Freight rates for loads paid per mile increased 5 percent on average from 2016, however, average miles driven went down by half a percent.

Freight rates are expected to remain strong for the next 18 months, Amen said.

Turnover at small trucking fleets — those with less than $30 million in annual revenue — dropped four points to 80 percent.

The turnover rate at both large and small fleets is still 14 points higher than the same period a year ago, the ATA said.

“While the driver market and capacity remain tight, freight volumes and driver pay factor into turnover,” Jeremy Kirkpatrick, ATA spokesman, told Trucks.com. “More freight means more miles, and an increased workload combined with several carriers announcing pay increases can serve to reduce turnover between fleets.”

Over the past year, the trucking sector has added almost 19,000 jobs.

According to seasonally adjusted Bureau of Labor Statistics data, the number of trucking jobs was 1.47 million in February 2018, up 1.4 percent from the same period a year earlier when the number of trucking jobs was around 1.45 million.

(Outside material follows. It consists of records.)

CuTe2Se2 (C2/c)

The starting structure is a calculated one from the Alexandria database (agm005940148).

Our DFT code relaxed the cell in PBEsol, with our DFT code's soft PAW datasets, plane waves to 420 eV, Gaussian smearing of 0.1 eV. That geometry also served for the hybrid HSE06 (our DFT code).

Computing times, on virtual CPUs of a shared AMD EPYC server
Method | k-points | One run
PBEsol (our DFT code) | 7×7×4 | 1.9 min on 1 CPU
r2SCAN (GPAW) | 7×7×4 | not given
mBEEF (VASP) | 7×7×4 | not given
HSE06 (our DFT code) | 7×7×4 | 82 s on 12 CPUs
One run is the wall time to compute the 10-atom cell from scratch, at fixed geometry with those k-points, plus any analysis of its bands, orbitals and charges, which differs between methods.

PBEsol: This metal's shear constants change too much with the k-mesh or smearing to give. HSE06 tends to make a metal's bands too wide and its moments too large, so a GGA is often nearer to measurement. The density of states is a broadened average over interpolated bands, and can be 20% or more from the value at the Fermi level itself.

Property | PBEsol | HSE06
Formation energy (eV/atom) | −0.003 | n/a
Volume per atom (Å³) | 25.22 | n/a
Bulk modulus (GPa) | 24 | n/a
Density of states at E_F (states/eV per atom) | 0.40 | 0.30
Highest phonon at Γ (cm⁻¹) | 206 | n/a

It has no band gap in PBEsol, and the states at the Fermi level are mainly Se p and Te p. It has none in HSE06 either. The machine-learned potential SevenNet-0 has no result, as it relaxes the parent to another structure.

At 0 K, PBEsol finds no imaginary vibration at the zone centre.

The crystal is monoclinic (C2/c). Its primitive cell in JSON:
{"lattice_angstrom": [[0.0, 5.1891, 0.0], [-5.6539, -2.5945, -0.0792], [-0.06, 0.0, 8.5943]], "species": ["Cu", "Cu", "Se", "Se", "Se", "Se", "Te", "Te", "Te", "Te"], "fractional": [[0.1605, 0.0, 0.75], [0.8395, 0.0, 0.25], [0.0079, 0.7167, 0.3268], [0.9921, 0.2833, 0.6732], [0.2912, 0.2833, 0.1732], [0.7088, 0.7167, 0.8268], [0.3469, 0.7616, 0.5764], [0.6531, 0.2384, 0.4236], [0.5853, 0.2384, 0.9236], [0.4147, 0.7616, 0.0764]]}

Computed properties of CaLi2AlS4 (I-42m)

This crystal was derived from CaAg2AlS4 (I-42m) by replacing Ag by Li.

Method
r2SCAN: meta-GGA DFT (our DFT code), gave the structure
HSE06: hybrid DFT (our DFT code), at the r2SCAN geometry
PBEsol: plane-wave DFT (our DFT code), relaxed for itself

Computing times, on virtual CPUs of a shared AMD EPYC server
Method | k-points | One run
r2SCAN (our DFT code) | 7×7×7 | 36 s on 1 CPU
r2SCAN (GPAW) | 7×7×7 | not given
PBEsol (our DFT code) | 7×7×7 | 24 s on 1 CPU
v2-sregTM (VASP) | 7×7×7 | not given
MS2 (GPAW) | 7×7×7 | not given
HSE06 (our DFT code) | 6×6×6 | 81 s on 2 CPUs
HSEsol+SOC (our DFT code) | 6×6×6 | 3.4 min on 8 CPUs
One run is the wall time to compute the 8-atom cell from scratch, at fixed geometry with those k-points, plus any analysis of its bands, orbitals and charges, which differs between methods.

The formation energy's elemental references include the S8 molecule. HSE06 tends to make a metal's bands too wide and its moments too large, so a GGA is often nearer to measurement. The density of states is a broadened average over interpolated bands, and can be 20% or more from the value at the Fermi level itself.

Properties
Property | r2SCAN | HSE06 | PBEsol
Formation energy (eV/atom) | −1.451 | n/a | −1.281
Volume per atom (Å³) | 19.61 | n/a | 18.85
Density of states at E_F (states/eV per atom) | 0.81 | 0.65 | 0.77
Highest phonon at Γ (cm⁻¹) | n/a | n/a | 435

It has no band gap in r2SCAN, and the states at the Fermi level are mainly S p. It has none in HSE06 or HSEsol+SOC either. The machine-learned potential SevenNet-0 has no result, as it relaxes the crystal to another structure.

Stability
At 0 K, PBEsol finds an imaginary vibration in a supercell of 64 atoms, which may only come from too few k-points.

Structure
The crystal is tetragonal (I-42m). Its primitive cell in JSON:
{"lattice_angstrom": [[-3.2434, 3.2434, 3.7285], [3.2434, -3.2434, 3.7285], [3.2434, 3.2434, -3.7285]], "species": ["Al", "S", "S", "S", "S", "Ca", "Li", "Li"], "fractional": [[0.5, 0.5, 0.0], [0.5481, 0.5481, 0.4142], [0.4519, 0.8661, 0.0], [0.1339, 0.1339, 0.5858], [0.8661, 0.4519, 0.0], [0.0, 0.0, 0.0], [0.75, 0.25, 0.5], [0.25, 0.75, 0.5]]}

Computed properties of Ca2HfZrSb2P2 (P2/m)

Ca2HfZrSb2P2 was derived from Ca2HfZrSb4 (P2/m) by replacing 50% of the Sb by P in an ordered pattern.

The geometry is from r2SCAN (our DFT code, 500 eV cutoff) under symmetry constraints. Values from the hybrid HSE06 (our DFT code) and PBEsol (our DFT code) follow a separate relaxation.

Computing times, on virtual CPUs of a shared AMD EPYC server
Method | k-points | One run
r2SCAN (our DFT code) | 6×9×5 | 89 s on 1 CPU
r2SCAN (VASP) | 6×9×5 | not given
PBEsol (our DFT code) | 6×9×5 | 57 s on 1 CPU
LAK (VASP) | 6×9×5 | not given
MS-PBEl (VASP) | 6×9×5 | not given
HSE06 (our DFT code) | 5×7×4 | 56 s on 4 CPUs
One run is the wall time to compute the 8-atom cell from scratch, at fixed geometry with those k-points, plus any analysis of its bands, orbitals and charges, which differs between methods.

The formation energy's elemental references include orthorhombic P. HSE06 tends to make a metal's bands too wide and its moments too large, so a GGA is often nearer to measurement. The density of states is a broadened average over interpolated bands, and can be 20% or more from the value at the Fermi level itself.

The crystal is monoclinic (P2/m). Its primitive cell in JSON:
{"lattice_angstrom": [[7.0101, 0.0, -0.0104], [0.0, 4.0419, 0.0], [-2.3446, 0.0, 7.0065]], "species": ["Ca", "Ca", "Zr", "Sb", "Sb", "P", "P", "Hf"], "fractional": [[0.0, 0.0, 0.0], [0.5, 0.5, 0.0], [0.5, 0.0, 0.5], [0.2434, 0.0, 0.7353], [0.7566, 0.0, 0.2647], [0.2592, 0.5, 0.2913], [0.7408, 0.5, 0.7087], [0.0, 0.5, 0.5]]}

Property | Method and value
Formation energy (eV/atom) | r2SCAN gives −1.097, HSE06 gives −1.045, PBEsol gives −0.940
Volume per atom (Å³) | r2SCAN gives 24.80, HSE06 gives 24.70, PBEsol gives 23.82
Bulk modulus (GPa) | PBEsol gives 70
Density of states within 0.4 eV of E_F (states/eV per atom) | r2SCAN gives 0.16, HSE06 gives 0.12, PBEsol gives 0.21

It has no band gap in r2SCAN, and the states at the Fermi level are mainly Zr d, Sb p and Hf d. It has none in HSE06 either.

At 0 K, r2SCAN finds no imaginary vibration at the zone centre. Its r2SCAN energy of mixing from Ca2HfZrSb4 and Ca2HfZrP4 in the P2/m structure is +115 meV/atom.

Computed properties of Hf3ZrS7Se (Cm)

The starting structure is that of HfS2 (P-3m1), with 1/4 of the Hf replaced by Zr and 1/8 of the S replaced by Se in one ordered arrangement.

The geometry is from PBE+D3(BJ) (VASP, 450 eV cutoff) under symmetry constraints. Values from the machine-learned potential PET-OMat-S+D3(BJ) follow a separate relaxation.

Computing times, on virtual CPUs of a shared server
Method | k-points | One run
PBE+D3(BJ) (VASP) | 7×5×7 | 3.3 min on 6 CPUs
PET-OMat-S+D3(BJ) | n/a | under 1 s on 1 CPU
One run is the wall time to compute the 12-atom cell from scratch, at fixed geometry with those k-points, plus any analysis of its bands, orbitals and charges, which differs between methods.

The formation energy's elemental references include the S8 molecule.

The crystal is monoclinic (Cm). Its primitive cell in extended XYZ format, in Å:
12
Lattice="-3.6212 0 0 0 -1.6327 -6.0521 1.8106 -10.3818 6.0522" pbc="T T T"
S -1.811 -3.969 2.141
S 0 -2.469 -3.667
S -1.811 -1.644 -0.636
S 0 -10.327 0.628
S -1.811 -7.304 0.908
S -1.811 -9.516 3.651
S 0 -8.153 -2.144
Se 0 -4.604 -0.91
Zr -1.811 -6.489 -1.502
Hf -1.811 -11.992 -0.006
Hf 0 -11.183 3.02
Hf 0 -5.636 1.543

Zr has 4 S at 2.54 to 2.57 and 2 Se at 2.68 Å.

Property | PBE+D3(BJ) | PET-OMat-S+D3(BJ)
Band gap (eV) | 0.62 | n/a
Formation energy (eV/atom) | −1.644 | −1.653
Volume per atom (Å³) | 21.94 | 21.98
Bulk modulus (GPa) | n/a | 40
Harmonic-mean hole mass (m_e) | 0.32 | n/a

In PBE+D3(BJ) the gap is indirect; the valence edge is mainly S p and Se p; the conduction edge is mainly Hf d and Zr d.

At 0 K, PET-OMat-S+D3(BJ) finds no imaginary vibration in a supercell of 48 atoms.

Crystal record: TiIrCu2 (P4/nmm)

This crystal was derived from TiNiCu2 (P4/nmm) by replacing Ni by Ir.

The geometry is from r2SCAN (our DFT code, 500 eV cutoff) under symmetry constraints. Values from the hybrid HSE06 (our DFT code), PBEsol (our DFT code) and the machine-learned potential MACE-MPA-0 follow a separate relaxation.

Computing times, on virtual CPUs of a shared AMD EPYC server
Method | k-points | One run
r2SCAN (our DFT code) | 11×11×3 | 53 s on 1 CPU
r2SCAN (GPAW) | 11×11×3 | not given
PBEsol (our DFT code) | 11×11×3 | 35 s on 1 CPU
r2SCAN (our DFT code, second run) | 11×11×3 | 22 s on 1 CPU
HSE06 (our DFT code) | 9×9×3 | 44 s on 4 CPUs
MACE-MPA-0 | n/a | under 1 s on 1 CPU
One run is the wall time to compute the 8-atom cell from scratch, at fixed geometry with those k-points, plus any analysis of its bands, orbitals and charges, which differs between methods.

HSE06 tends to make a metal's bands too wide and its moments too large, so a GGA is often nearer to measurement. The density of states is a broadened average over interpolated bands, and can be 20% or more from the value at the Fermi level itself.

Property | r2SCAN | HSE06 | PBEsol | MACE-MPA-0
Formation energy (eV/atom) | −0.343 | −0.368 | −0.302 | −0.334
Volume per atom (Å³) | 13.41 | 13.56 | 13.20 | 13.80
Density of states at E_F (states/eV per atom) | 0.57 | 0.45 | 0.60 | n/a
Highest phonon at Γ (cm⁻¹) | n/a | n/a | 297 | 266

It has no band gap in r2SCAN, and the states at the Fermi level are mainly Ti d and Ir d. It has none in HSE06 either.

At 0 K, PBEsol finds it unstable against strain.

The crystal is tetragonal (P4/nmm). Its primitive cell in POSCAR format:
TiIrCu2
1.0
3.1303 0 0
0 3.1303 0
0 0 10.9468
Ti Ir Cu
2 2 4
Direct
0.5 0 0.1889
0 0.5 0.8111
0.5 0 0.693
0 0.5 0.307
0.5 0 0.4491
0 0.5 0.5509
0.5 0 0.9471
0 0.5 0.0529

Ag2MgSiO4 (C2/m)

This crystal was built from Cu2ZnSiO4 (C2/m; itself made from CuInO2 by substitution) by replacing Zn by Mg, then replacing Cu by Ag.

How was it computed?
The geometry is from r2SCAN (our DFT code, 500 eV cutoff) under symmetry constraints. Single-point runs followed with the hybrid HSE06 (our DFT code) and RPA@r2SCAN (VASP). Values from PBEsol (our DFT code) follow a separate relaxation.

Computing times, on virtual CPUs of a shared AMD EPYC server
Method | k-points | One run
r2SCAN (our DFT code) | 9×9×5 | 53 s on 1 CPU
PBEsol (our DFT code) | 9×9×5 | 64 s on 1 CPU
TM (VASP) | 9×9×5 | not given
HSE06 (our DFT code) | 5×5×3 | 38 s on 1 CPU
RPA@r2SCAN (VASP) | n/a | not given
One run is the wall time to compute the 8-atom cell from scratch, at fixed geometry with those k-points, plus any analysis of its bands, orbitals and charges, which differs between methods. The RPA's time for a cell covers about twenty starts of its program, on the primitive cell and several k-meshes, which count as one run.

The RPA's numerical error is about 5 meV per atom in a crystal with a clear gap and 15 in one without, or at times three times that, so it doesn't resolve smaller differences.

Where are the atoms?
The crystal is monoclinic, C2/m (No. 12), with a = 12.243 Å, b = 2.868 Å, c = 5.125 Å, β = 96.1°. Its sites are O 4i (0.0792, 0, 0.159), 4i (0.4245, 0, 0.271); Si 2b (0, 1/2, 0); Ag 4i (0.2527, 0, 0.243); Mg 2c (0, 0, 1/2). Mg has 6 O at 2.02 to 2.09 Å; Si has 6 O at 1.75 to 1.87 Å.

What does the calculation predict?
Band gap (eV): r2SCAN gives 1.47, HSE06 gives 2.35, PBEsol gives 1.09
Formation energy (eV/atom): r2SCAN gives −1.885, PBEsol gives −1.770, RPA@r2SCAN gives −1.902
Volume per atom (Å³): r2SCAN gives 11.18, PBEsol gives 11.13
Mean static permittivity: r2SCAN gives 11.1, PBEsol gives 11.7
Bulk modulus (GPa): PBEsol gives 153
Harmonic-mean electron mass (m_e): r2SCAN gives 0.422, PBEsol gives 0.395
Long-wavelength refractive index: r2SCAN gives 2.33, PBEsol gives 2.49
Shear modulus (GPa): PBEsol gives 57

In r2SCAN the gap is indirect; the valence edge is mainly Ag d and O p; the conduction edge is mainly Ag s, Ag d and O s.

What is known of its stability?
At 0 K, r2SCAN finds no imaginary vibration at the zone centre.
VZn (P4/nmm)

This crystal was built from VAu (P21/m) by replacing Au by Zn.

How was it computed?
Structure relaxed by PBEsol in the program VASP. Also run on that structure: r2SCAN (Quantum ESPRESSO) and mBEEF (VASP). Relaxed separately: the machine-learned potential MACE-MPA-0.

Computing times, on virtual CPUs of a shared AMD EPYC server
Method | k-points | One run
PBEsol (VASP) | 13×13×5 | not given
r2SCAN (Quantum ESPRESSO) | 13×13×5 | 8.3 min on 4 CPUs
mBEEF (VASP) | 13×13×5 | not given
RPA@r2SCAN (VASP) | n/a | not given
MACE-MPA-0 | n/a | under 1 s on 1 CPU
One run is the wall time to compute the 4-atom cell from scratch, at fixed geometry with those k-points, plus any analysis of its bands, orbitals and charges, which differs between methods. The RPA's time for a cell covers about twenty starts of its program, on the primitive cell and several k-meshes, which count as one run.

A machine-learned potential finds that this structure, once disturbed, distorts and gains at least 32 meV per atom. In a related crystal, the density of states at E_F and mean Fermi velocity still moved on a denser k-mesh. The Fermi velocity is from interpolated bands, which at times puts it 10 to 20% too low. mBEEF is a meta-GGA that was fitted to molecules, solids and adsorption together. The density of states is a broadened average over interpolated bands, and can be 20% or more from the value at the Fermi level itself.

Where are the atoms?
{"space_group": "P4/nmm (No. 129, origin choice 1)", "abc_angstrom": [2.533, 2.533, 8.241], "angles": [90, 90, 90], "sites": [["V", "2c", 0.5, 0, 0.1279], ["Zn", "2c", 0, 0.5, 0.3765]]}

What does the calculation predict?
Method | Formation energy (eV/atom) | Volume per atom (Å³) | Density of states at E_F (states/eV per atom) | Mean Fermi velocity (10⁵ m/s)
PBEsol | −0.007 | 13.21 | 0.81 | 2.6
MACE-MPA-0 | 0.018 | 13.43 | n/a | n/a
r2SCAN | n/a | n/a | 0.71 | 2.9
mBEEF | n/a | n/a | 0.70 | 3.0

It has no band gap in PBEsol, and the states at the Fermi level are mainly V d.

What is known of its stability?
At 0 K, MACE-MPA-0 finds almost no stiffness against one strain. The RPA's numerical error is about 5 meV per atom in a crystal with a clear gap and 15 in one without, or at times three times that, so it doesn't resolve smaller differences. In RPA@r2SCAN (VASP), at the PBEsol geometry and so with some strain energy, this crystal's formation energy from the elements is 0.001 eV/atom.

“Based on the level of economic activity we had, I would have expected trucking jobs to be more in the neighborhood of 50,000 new hires,” Kenny Vieth, president and senior analyst at ACT Research, told Trucks.com.

“If you have 88 percent turnover, you don’t have a driver shortage, you have a retention shortage,” Vieth said.

February marked the 10th consecutive month where demand for freight rose faster than any growth in the number of trucks on the road, according to ACT.

“This clearly indicates pricing power rests with truckers in 2018 contract negotiations, and the data provides further support for large increases in truckload contract rates,” Vieth said.